From the Wall Street Journal:
The commercial-rent tax applies when any commercial tenant below 96th Street pays $250,000 or more in annual rent. The effective tax rate is 3.9% of the yearly rent. A handful of exemptions include nonprofit organizations and tenants in the World Trade Center area.
A bill co-sponsored by Council members Daniel Garodnick and Helen Rosenthal, both Manhattan Democrats, would raise the threshold at which the tax kicks in to an annual rent of $500,000. At the same time, it would raise the effective tax rate on businesses paying annual rent of $3 million or more, gradually increasing it to 4.2% when the annual rent hits $4 million.
In the 2014 tax year, there were 2,476 businesses paying rent between $250,000 and $500,000. If passed, the annual savings for a company paying rent in the middle of that range would be over $14,000. These savings will most likely be handy next year, when rent is expected to increase due to low supply.
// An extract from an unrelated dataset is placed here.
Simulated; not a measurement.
{"material": "In in hcp Co at 600 K", "family": "solutes at the grain boundaries of liners, plugs and other chip metals", "design": {"metal": "hcp Co", "solute": "In", "kelvin": 600}, "subject": "A solute's segregation to high-angle grain boundaries of a metal", "method": "The DFT code: r²SCAN with PAW at 420 eV and Gaussian smearing of 0.2 eV, extrapolated to none, with spin where the host is Co, and a starting spin on solutes that may keep one. One solute lies in a crystal of 96 to 128 atoms, or at one of three high-angle boundaries in a periodic bicrystal of 80 to 112. The learned potential PET-OMat (or PET-MAD, for Ti, and for O and F in Co, Mo and W) picks up to four sites at each, and DFT relaxes them. The boundaries' widths, the harmonic vibrations and the thermal expansion come from such a potential. White and Coghlan's isotherm combines the sites. Each energy is corrected, from DFT's stress, for the strain that the cell would release if the grain could swell or the boundary widen. The boundary's stiffness is the potential's.", "check_against_measurements": {"summary": "No usable free energy of one solute was found measured in any of these metals, so the checks are on others. On fourteen pairs in Cu, Ni, Al, Pt and Nb, the change between two solutes was 0.28 eV off, against 0.46 for predicting no change, and on ten in Fe it was 0.55 against 0.35, mostly since P and S were 1.1 and 0.7 eV too strong, with nearly every large change in the right direction. The measured values were about 0.6 of ours, so the error grows with the strength. Four pairs in hcp metals were checked, which is too few for a verdict. Ca and Y in Mg (−0.37 and −0.25 eV) were near the −0.32 and −0.27 that we derived from single boundaries' profiles (Mouhib 2024, whose own value from the peak is about −0.16, and Robson 2016). Co and Cr in Zr were too strong by 1.2 and 0.5 eV, against tracer diffusion's −0.07 and 0 (Corvalán Moya 2007), and the cause is unchecked. In an as-grown Ru film, which needn't be at equilibrium, one impurity that segregates in our calculation wasn't enriched at the boundaries (Wang and co-workers). Nothing checks the deepest site or the added volume, and the clean boundaries' energies, which the reports print, failed a check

According to Cushman & Wakefield, New York City is the third most expensive city for office rent in the world, with average occupancy costs at $131 per square foot annually.
With the tax burden being shifted to those paying higher rent, this move is unlikely to net any significant job growth. The aim is to keep some of the local stores in business, rather than being replaced by national chains who can usually afford the commercial-rent tax.
The bill is planned to be introduced by the end of this month.